Football fans have grown accustomed to seeing the legendary quarterback lead the dominant Broncos just short of glory the past few years.
With three minutes left in the game, Broncos running back C.J. Anderson seemed to have gained the first down on a pivotal 4th-and-8 play. However, the play was reviewed, and the call was overturned. The Broncos later got the ball back, but it was too little, too late for Manning, dubbed “the Sheriff” for his majestic pre-snap routine filled with different gestures and audibles, to overcome the 11-point deficit. Manning dragged his feet across the turf looking like an old wise man with nothing left to offer.
His career was all but over, right? ESPN’s Adam Schefter later reported that Manning played the playoff game and the last month of the season with a torn right quad.
Manning was 39 years old at this point, and he himself didn’t know if he had the physical strength to overcome this injury.
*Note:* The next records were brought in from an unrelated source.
Relaxed surfaces of Na2TiO3 (C2/c)

Miller indices refer to the conventional cell with roughly a = 5.4 Å, b = 9.3 Å, c = 10.8 Å, beta = 99.7°. A slab's termination, or an adsorbate's site, needn't be the most stable one. Unless it was free, the lattice is the bulk crystal's, which may come from another functional.

A (13-3) slab (40 Na, 60 O and 20 Ti atoms), relaxed in r2SCAN:
120
Lattice="9.1902 0 0 -3.0094 12.8294 0 0 0 24.2005" pbc="T T F"
O 1.255 0.373 7.45
O 4.957 0.427 7.381
Na 3.095 1.75 7.428
O 1.246 6.809 7.389
O 4.938 6.798 7.401
Na 3.089 8.156 7.403
O -1.508 9.301 7.446
Na -0.032 11.365 7.388
O 7.695 2.9 7.459
Na -0.061 4.908 7.464
Na 6.257 4.911 7.472
Na 3.097 5.047 7.467
Na 3.18 11.337 7.523
Na 6.183 11.314 7.539
O 7.691 0.389 7.82
O -1.5 6.782 7.772
Ti 0.015 1.627 7.907
Ti 6.186 1.644 7.89
O 1.322 3.179 7.94
Ti 0.011 8.042 7.872
Ti 6.166 8.039 7.883
O 1.324 9.606 7.919
O 4.85 9.575 7.947
O 4.866 3.201 7.959
O 0.175 1.729 9.74
O 6.011 1.716 9.741
O 0.175 8.135 9.71
O 6.015 8.113 9.726
Ti 4.567 3.246 9.84
Ti 1.554 3.298 9.841
O 3.089 4.546 9.773
Na -1.501 9.675 9.837
Ti 1.558 9.702 9.82
O 3.091 10.905 9.804
Na -1.401 12.775 9.809
Na 4.554 0.027 9.858
O 3.107 1.986 9.902
Na 7.683 3.273 9.874
Na 7.698 6.307 9.921
Na 1.649 6.437 9.881
Na 4.534 6.413 9.867
O 3.101 8.347 9.896
Ti 4.571 9.614 9.864
Na 4.589 12.808 10.025
O 0.247 4.681 10.105
O 5.95 4.686 10.143
O 0.239 11.097 10.053
O 5.962 11.075 10.12
O 1.35 9.637 11.831
O 4.812 9.605 11.846
O 1.365 3.221 11.858
O 4.809 3.217 11.872
Ti 6.164 11.07 12.043
O -1.494 12.34 12.032
Na 6.168 1.417 12.084
Na 0.001 1.458 12.1
Na 3.024 1.498 12.117
Na 3.089 4.681 12.097
Ti 6.12 4.655 12.078
O 7.696 5.939 12.08
Na -0.062 7.883 12.092
Na 3.092 7.872 12.1
Na 6.245 7.862 12.109
O -1.513 9.806 12.121
Ti 0.063 11.09 12.123
Na 3.094 11.063 12.104
O 7.677 3.405 12.169
Ti 0.019 4.675 12.158
O 1.374 12.528 12.328
O 4.818 12.524 12.342
O 1.371 6.139 12.355
O 4.833 6.108 12.369
O 5.944 4.647 14.147
O 0.221 4.669 14.081
O 0.233 11.058 14.057
O 5.936 11.064 14.096
Na 1.594 2.937 14.176
O 6.085 0.929 14.299
Na 4.638 2.888 14.343
Ti 1.612 6.13 14.337
O 3.082 7.398 14.305
Na 1.649 9.331 14.334
Na 4.534 9.307 14.319
Na -1.515 9.438 14.28
Na -1.5 12.472 14.327
Na 7.584 2.97 14.391
O 3.092 4.84 14.396
Ti 4.625 6.043 14.381
Na 7.684 6.069 14.364
O 3.094 11.198 14.427
Ti 4.63 12.446 14.359
Ti 1.616 12.498 14.361
O -0.173 1.186 14.46
O 3.182 1.199 14.459
O 0.168 7.632 14.475
O 6.008 7.61 14.491
O 1.317 12.544 16.242
Ti -0.012 1.288 16.294
Ti 3.006 1.272 16.31
O 4.859 6.139 16.281
O 1.333 6.17 16.254
Ti 0.017 7.705 16.317
Ti 6.172 7.702 16.328
O 4.861 12.565 16.26
O 1.502 2.526 16.381
O -1.507 8.963 16.428
O 1.497 0.015 16.741
Na 0 4.431 16.661
Na 3.003 4.407 16.678
Na 3.086 10.698 16.733
Na -0.074 10.834 16.729
Na 6.244 10.837 16.736
Na 6.097 1.166 16.772
O 4.235 2.488 16.82
O 7.937 2.542 16.751
Na 6.215 4.379 16.813
O -1.499 6.443 16.754
Na 3.094 7.589 16.797
O 1.245 8.947 16.8
O 4.937 8.935 16.811

A (101) slab (40 Na, 60 O and 20 Ti atoms), relaxed in r2SCAN:
120
Lattice="9.1938 0 0 0 12.8765 0 0 0 24.1227" pbc="T T F"
O 6.532 0.607 7.342
O 7.258 7.045 7.342
O 1.046 0.54 7.419
Na 8.393 1.914 7.396
O 3.79 3.08 7.427
Na 5.269 5.146 7.359
O 3.55 6.978 7.419
Na 5.397 8.352 7.396
O 0.806 9.518 7.427
Na 8.522 11.584 7.359
Na 2.294 5.091 7.508
Na 8.488 5.124 7.491
Na 2.303 11.529 7.508
Na 5.303 11.562 7.491
O 3.802 0.567 7.783
O 0.795 7.005 7.783
Ti 2.28 1.805 7.875
Ti 5.299 1.823 7.853
O 0.966 3.341 7.916
O 6.623 3.393 7.912
Ti 2.317 8.243 7.875
Ti 8.492 8.261 7.853
O 3.63 9.779 7.916
O 7.167 9.831 7.912
O 2.127 1.893 9.71
O 5.482 1.896 9.7
O 2.47 8.331 9.71
O 8.308 8.335 9.7
Na 0.699 0.107 9.774
Na 6.942 0.205 9.815
Ti 0.713 3.427 9.838
Na 3.813 3.453 9.825
Ti 6.907 3.459 9.794
O 8.402 4.699 9.773
Na 3.898 6.545 9.774
Na 6.848 6.644 9.815
Na 0.784 9.891 9.825
Ti 3.884 9.865 9.838
Ti 6.884 9.897 9.794
O 5.388 11.137 9.773
O 8.391 2.151 9.866
O 5.399 8.589 9.866
Na 3.881 0.159 9.994
Na 0.716 6.597 9.994
O 2.072 4.846 10.085
O 5.541 4.88 10.06
O 2.524 11.285 10.085
O 8.249 11.319 10.06
O 0.924 3.39 11.817
O 6.665 3.417 11.819
O 3.673 9.828 11.817
O 7.126 9.855 11.819
Na 5.329 1.611 12.036
O 3.802 6.129 11.998
Na 8.461 8.049 12.036
O 0.795 12.568 11.998
Na 2.298 1.643 12.061
Na 8.461 1.676 12.087
O 3.802 3.595 12.125
Ti 2.317 4.862 12.061
Ti 5.378 4.862 12.061
Na 8.403 4.862 12.061
Na 2.298 8.081 12.061
Na 5.329 8.114 12.087
O 0.795 10.033 12.125
Ti 2.28 11.3 12.061
Na 5.388 11.3 12.061
Ti 8.412 11.3 12.061
O 0.924 6.334 12.306
O 6.665 6.308 12.304
O 7.126 12.746 12.304
O 3.673 12.772 12.306
O 2.072 4.878 14.037
O 2.524 11.316 14.037
Na 0.716 3.127 14.129
O 5.541 4.844 14.063
Na 3.881 9.566 14.129
O 8.249 11.282 14.063
O 5.399 1.135 14.257
Na 6.848 3.081 14.307
Na 3.898 3.18 14.348
O 8.402 5.026 14.35
Ti 0.713 6.298 14.285
Na 3.813 6.271 14.297
Ti 6.907 6.265 14.329
O 8.391 7.574 14.257
Na 6.942 9.519 14.307
Na 0.699 9.618 14.348
O 5.388 11.464 14.35
Na 0.784 12.71 14.297
Ti 3.884 12.736 14.285
Ti 6.884 12.704 14.329
O 2.47 1.393 14.413
O 8.308 1.39 14.423
O 2.127 7.832 14.413
O 5.482 7.828 14.423
Ti 2.317 1.482 16.248
O 6.623 6.332 16.211
O 0.966 6.383 16.207
Ti 2.28 7.92 16.248
O 3.63 12.822 16.207
O 7.167 12.77 16.211
Ti 8.492 1.463 16.27
O 0.795 2.719 16.34
Ti 5.299 7.902 16.27
O 3.802 9.157 16.34
Na 2.294 4.634 16.615
Na 8.488 4.6 16.632
Na 5.303 11.039 16.632
Na 2.303 11.072 16.615
O 0.806 0.207 16.696
Na 5.397 1.372 16.727
O 3.55 2.747 16.703
O 3.79 6.645 16.696
Na 8.393 7.811 16.727
O 1.046 9.185 16.703
O 7.258 2.679 16.78
Na 5.269 4.579 16.763
O 6.532 9.118 16.78
Na 8.522 11.017 16.763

He was a shadow of his former self in that last month of the season — the swagger of the greatest quarterback ever was just not there. The football world thought Manning would never see the gridiron again.
To make matters worse, the Broncos lost their head coach, John Fox, to the Chicago Bears in the offseason. Fox definitely was not looking out for Manning when he also took Adam Gase, the former Broncos offensive coordinator, with him to Chicago. Although this news boded well for the beloved Bears fans, Manning lost the football equivalent of his best friend. Gase had been there from the start in Denver — a blessing after Manning was handled so poorly by the Colts, his former team.
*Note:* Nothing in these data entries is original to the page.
Relaxed surfaces of MoPd3 (R-3m)

Miller indices refer to the conventional cell with roughly a = 2.8 Å, c = 27.2 Å. A slab's termination, or an adsorbate's site, needn't be the most stable one. Unless it was free, the lattice is the bulk crystal's, which may come from another functional.

A (0001) slab (1 Mo and 3 Pd atoms), relaxed in RPBE with the first 2 atoms held:
4
Lattice="2.808 0 0 -1.404 2.4318 0 0 0 21.4018" pbc="T T F"
Pd 0 0 6.042
Mo 0 1.621 8.268
Pd 1.404 0.811 10.466
Pd 0 0 12.825

A (0001) slab with H added as an adsorbate (1 H, 4 Mo and 12 Pd atoms), relaxed in RPBE with the first 8 atoms held:
17
Lattice="5.6159 0 0 -2.808 4.8635 0 0 0 21.4018" pbc="T T F"
Pd 0 0 6.042
Pd 2.808 0 6.042
Pd -1.404 2.432 6.042
Pd 1.404 2.432 6.042
Mo 0 1.621 8.268
Mo 2.808 1.621 8.268
Mo -1.404 4.053 8.268
Mo 1.404 4.053 8.268
Pd 1.407 0.809 10.462
Pd 4.209 0.809 10.462
Pd 0 3.246 10.462
Pd 2.808 3.242 10.467
Pd 2.808 0 12.815
Pd 0 0.018 12.86
Pd -1.388 2.423 12.86
Pd 1.388 2.423 12.86
H 2.808 3.242 13.639

A (0001) slab with H added as an adsorbate (1 H, 4 Mo and 12 Pd atoms), relaxed in RPBE with the first 8 atoms held:
17
Lattice="5.6159 0 0 -2.808 4.8635 0 0 0 21.4018" pbc="T T F"
Pd 0 0 6.042
Pd 2.808 0 6.042
Pd -1.404 2.432 6.042
Pd 1.404 2.432 6.042
Mo 0 1.621 8.268
Mo 2.808 1.621 8.268
Mo -1.404 4.053 8.268
Mo 1.404 4.053 8.268
Pd 1.405 0.81 10.464
Pd 4.21 0.81 10.464
Pd 0 3.244 10.464
Pd 2.808 3.242 10.462
Pd 2.808 0 12.829
Pd 1.421 2.442 12.853
Pd 4.194 2.442 12.853
Pd 2.808 4.843 12.853
H 0 1.621 13.62

A (0001) slab with H added as an adsorbate (1 H, 4 Mo and 12 Pd atoms), relaxed in RPBE with the first 8 atoms held:
17
Lattice="5.6159 0 0 -2.808 4.8635 0 0 0 21.4018" pbc="T T F"
Pd 0 0 6.042
Pd 2.808 0 6.042
Pd -1.404 2.432 6.042
Pd 1.404 2.432 6.042
Mo 0 1.621 8.268
Mo 2.808 1.621 8.268
Mo -1.404 4.053 8.268
Mo 1.404 4.053 8.268
Pd 1.417 0.818 10.476
Pd 4.199 0.818 10.476
Pd 0 3.242 10.467
Pd 2.808 3.228 10.476
Pd 0 0 12.848
Pd 2.808 0 12.849
Pd -1.404 2.432 12.849
Pd 1.404 2.432 12.849
H 0 0 14.386

A (0001) slab with CO added as an adsorbate (1 C, 4 Mo, 1 O and 12 Pd atoms), relaxed in RPBE with the first 8 atoms held:
18
Lattice="5.6159 0 0 -2.808 4.8635 0 0 0 21.4018" pbc="T T F"
Pd 0 0 6.042
Pd 2.808 0 6.042
Pd -1.404 2.432 6.042
Pd 1.404 2.432 6.042
Mo 0 1.621 8.268
Mo 2.808 1.621 8.268
Mo -1.404 4.053 8.268
Mo 1.404 4.053 8.268
Pd 1.404 0.81 10.467
Pd 4.212 0.82 10.473
Pd -0.009 3.237 10.473
Pd 2.816 3.237 10.473
Pd 4.211 2.431 12.799
Pd 1.403 2.439 12.899
Pd 0.006 4.86 12.899
Pd 2.801 4.859 12.899
C 1.403 0.811 14.197
O 1.404 0.81 15.382

A (0001) slab with CO added as an adsorbate (1 C, 4 Mo, 1 O and 12 Pd atoms), relaxed in RPBE with the first 8 atoms held:
18
Lattice="5.6159 0 0 -2.808 4.8635 0 0 0 21.4018" pbc="T T F"
Pd 0 0 6.042
Pd 2.808 0 6.042
Pd -1.404 2.432 6.042
Pd 1.404 2.432 6.042
Mo 0 1.621 8.268
Mo 2.808 1.621 8.268
Mo -1.404 4.053 8.268
Mo 1.404 4.053 8.268
Pd 1.404 0.816 10.466
Pd 4.211 0.811 10.484
Pd 0.004 3.24 10.466
Pd 2.803 3.24 10.466
Pd 1.403 2.432 12.813
Pd 2.811 0.002 12.9
Pd 5.61 0.003 12.9
Pd 4.211 2.427 12.9
C -1.406 4.053 14.214
O -1.406 4.053 15.398

A (0001) slab with CO added as an adsorbate (1 C, 4 Mo, 1 O and 12 Pd atoms), relaxed in RPBE with the first 8 atoms held:
18
Lattice="5.6159 0 0 -2.808 4.8635 0 0 0 21.4018" pbc="T T F"
Pd 0 0 6.042
Pd 2.808 0 6.042
Pd -1.404 2.432 6.042
Pd 1.404 2.432 6.042
Mo 0 1.621 8.268
Mo 2.808 1.621 8.268
Mo -1.404 4.053 8.268
Mo 1.404 4.053 8.268
Pd 1.413 0.816 10.484
Pd 4.202 0.817 10.481
Pd 0 3.242 10.466
Pd 2.808 3.234 10.486
Pd -1.399 2.429 12.827
Pd 1.406 2.429 12.827
Pd 0.003 4.855 12.826
Pd -2.803 4.857 12.927
C -0.033 0.083 14.802
O -0.047 0.118 15.955

A (0001) slab (2 Mo and 6 Pd atoms), relaxed in r2SCAN with the first 4 atoms held:
8
Lattice="2.7655 0 0 -1.3827 2.395 0 0 0 30.3588" pbc="T T F"
Pd 1.383 0.798 11.707
Pd 0 0 14.022
Pd 0 1.597 16.337
Mo 1.383 0.798 18.545
Pd 0 0 7.299
Mo 0 1.597 9.51
Pd 0 0 20.739
Pd 0 1.597 23.039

Manning faced a lot of adversities throughout his career including age, health, coaching changes and most recently, personnel. Julius Thomas, the top red zone target for Manning, departed for the Jacksonville Jaguars. The Broncos also lost Ryan Clady, their Pro Bowl offensive lineman who protects Manning’s blindside, to a torn ACL.
The skepticism of Manning blossomed after Week 1 of the 2015 regular season. He just didn’t look like classic Peyton against the Ravens; his throws were poorly timed and his pre-snap calls were often wrong.
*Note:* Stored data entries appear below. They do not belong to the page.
Relaxed crystal structures

Li15Au (P-6m2), relaxed in r2SCAN:
{"group": "P-6m2", "cell": {"a": 6.001, "c": 9.753}, "sites": [["Li", "1a", 0, 0, 0], ["Li", "2h", "1/3", "2/3", 0.2369], ["Li", "3j", 0.5045, 0.4955, 0], ["Li", "3k", 0.4961, 0.5039, 0.5], ["Li", "6n", 0.8405, 0.1595, 0.2691], ["Au", "1b", 0, 0, 0.5]]}

CsAu (Pm-3m), relaxed in r2SCAN:
{"group": "Pm-3m", "cell": {"a": 4.273}, "sites": [["Cs", "1a", 0, 0, 0], ["Au", "1b", 0.5, 0.5, 0.5]]}

CsAu (Fm-3m), relaxed in r2SCAN:
{"group": "Fm-3m", "cell": {"a": 7.27}, "sites": [["Cs", "4a", 0, 0, 0], ["Au", "4b", 0.5, 0.5, 0.5]]}

CsAu (P213), relaxed in r2SCAN:
{"group": "P2_13", "cell": {"a": 6.886}, "sites": [["Cs", "4a", 0.1702, 0.1702, 0.1702], ["Au", "4a", 0.8349, 0.8349, 0.8349]]}

Cs4BaAu6 (R-3c), relaxed in r2SCAN:
{"group": "R-3c", "cell": {"a": 12.935, "c": 18.925}, "sites": [["Ba", "6b", 0, 0, 0], ["Cs", "6a", 0, 0, 0.25], ["Cs", "18e", 0.3597, 0, 0.25], ["Au", "36f", 0.2164, 0.0112, 0.094]]}

Cs4PtAu2 (I-42d), relaxed in r2SCAN:
{"group": "I-42d", "cell": {"a": 10.467, "c": 10.724}, "sites": [["Pt", "4a", 0, 0, 0], ["Au", "8d", 0.3854, 0.25, 0.125], ["Cs", "16e", 0.0708, 0.3168, 0.9592]]}

Cs4PtAu2 (I-42d), relaxed in HSEsol:
{"group": "I-42d", "cell": {"a": 10.332, "c": 10.601}, "sites": [["Pt", "4a", 0, 0, 0], ["Au", "8d", 0.3861, 0.25, 0.125], ["Cs", "16e", 0.0702, 0.3161, 0.9599]]}

CsAu (I41/acd), relaxed in r2SCAN:
{"group": "I4_1/acd", "origin": 1, "cell": {"a": 11.376, "c": 18.878}, "sites": [["Cs", "16e", 0.25, 0.1332, 0.125], ["Cs", "16f", 0.3745, 0.3745, 0.25], ["Au", "32g", 0.1115, 0.0668, 0.9464]]}

Cs5AuSn4 (R-3), relaxed in r2SCANh:
{"group": "R-3", "cell": {"a": 8.634, "c": 48.604}, "sites": [["Cs", "18f", 0.4388, 0.0084, 0.0506], ["Cs", "6c", 0, 0, 0.1827], ["Cs", "6c", 0, 0, 0.459], ["Sn", "6c", 0, 0, 0.0564], ["Sn", "18f", 0.8141, 0.021, 0.106], ["Au", "6c", 0, 0, 0.3347]]}

Cs2AuBi (Cmcm), relaxed in r2SCAN:
{"group": "Cmcm", "cell": {"a": 11.932, "b": 7.997, "c": 7.48}, "sites": [["Cs", "8g", 0.1647, 0.3066, 0.25], ["Au", "4a", 0, 0, 0], ["Bi", "4c", 0, 0.748, 0.25]]}

Cs3Au3Bi2 (R-3m), relaxed in r2SCAN:
{"group": "R-3m", "cell": {"a": 6.876, "c": 22.678}, "sites": [["Cs", "3b", 0, 0, 0.5], ["Cs", "6c", 0, 0, 0.0809], ["Au", "9e", 0.5, 0, 0], ["Bi", "6c", 0, 0, 0.2497]]}

Cs2Au2Bi (P-3m1), relaxed in r2SCANh:
{"group": "P-3m1", "cell": {"a": 6.767, "c": 10.25}, "sites": [["Cs", "2c", 0, 0, 0.1757], ["Cs", "2d", "1/3", "2/3", 0.6531], ["Au", "3e", 0.5, 0, 0], ["Au", "1b", 0, 0, 0.5], ["Bi", "2d", "1/3", "2/3", 0.1893]]}

Rb3Au3Bi2 (R-3m), relaxed in r2SCANh:
{"group": "R-3m", "cell": {"a": 6.562, "c": 22.259}, "sites": [["Rb", "3b", 0, 0, 0.5], ["Rb", "6c", 0, 0, 0.0789], ["Au", "9e", 0.5, 0, 0], ["Bi", "6c", 0, 0, 0.2438]]}

Cs2Au2CdBi2 (C2/m), relaxed in r2SCANh:
{"group": "C2/m", "cell": {"a": 10.345, "b": 7.563, "c": 8.87, "beta": 110.66}, "sites": [["Cd", "2a", 0, 0, 0], ["Au", "4e", 0.25, 0.25, 0], ["Bi", "4i", 0.2664, 0, 0.2306], ["Cs", "4i", 0.6534, 0, 0.2878]]}

Cs2Au2CdBi2 (C2/m), relaxed in r2SCAN:
{"group": "C2/m", "cell": {"a": 10.072, "b": 7.578, "c": 8.964, "beta": 112.44}, "sites": [["Cd", "2a", 0, 0, 0], ["Au", "4e", 0.25, 0.25, 0], ["Bi", "4i", 0.2808, 0, 0.2347], ["Cs", "4i", 0.6783, 0, 0.296]]}

Cs2Au2CdBi2 (I4/mmm), relaxed in r2SCAN:
{"group": "I4/mmm", "cell": {"a": 12.244, "c": 7.716}, "sites": [["Cd", "4d", 0, 0.5, 0.25], ["Bi", "8i", 0.3138, 0, 0], ["Au", "8h", 0.1695, 0.1695, 0], ["Cs", "8j", 0.2592, 0.5, 0]]}

Cs2Au2CdBi2 (Ibam), relaxed in r2SCAN:
{"group": "Ibam", "cell": {"a": 16.625, "b": 9.139, "c": 7.772}, "sites": [["Cd", "4c", 0, 0, 0], ["Au", "8f", 0.1357, 0, 0.25], ["Bi", "8j", 0.1247, 0.2131, 0], ["Cs", "8j", 0.1433, 0.6536, 0]]}

Cs3Au3Bi2 (Ibam), relaxed in r2SCAN:
{"group": "Ibam", "cell": {"a": 20.409, "b": 7.293, "c": 9.092}, "sites": [["Au", "4c", 0, 0, 0], ["Au", "8f", 0.1266, 0, 0.25], ["Bi", "8j", 0.1128, 0.2063, 0], ["Cs", "8j", 0.1944, 0.6885, 0], ["Cs", "4b", 0.5, 0, 0.25]]}

Cs3Au3Bi2 (C2/c), relaxed in r2SCAN:
{"group": "C2/c", "cell": {"a": 22.156, "b": 7.43, "c": 9.058, "beta": 116.34}, "sites": [["Au", "4a", 0, 0, 0], ["Au", "8f", 0.1305, -0.0348, 0.4434], ["Bi", "8f", 0.1123, 0.2001, 0.1931], ["Cs", "8f", 0.1927, 0.6775, 0.2102], ["Cs", "4e", 0, 0.611, 0.25]]}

Was the downfall of one of the NFL’s greats becoming reality, or was Manning still feeling the pressure of last season’s letdown?
His woes followed him into the next game against Kansas City, a game that was handed to the Broncos on a silver platter with five turnovers, including a costly fumble in the final seconds of the game by Chiefs’ running back Jamaal Charles. Manning started the game by throwing an interception that was returned for a touchdown. He was still making bad judgments with the football. It wasn’t until the final minutes that Manning did what he has always done best — orchestrate a two-minute scoring drive.
Regardless of the setbacks, Peyton will always be Peyton, and his last hoorah has just begun. Manning knows how to play football better than anyone else; his abilities to both dissect the defense and sling the football in a matter of seconds are uncanny. Those who watched the two-minute scoring drive against Kansas City saw how hungry Manning was. He has fallen just short one too many times over the past few years, and now he won’t stop until he makes it back to the top.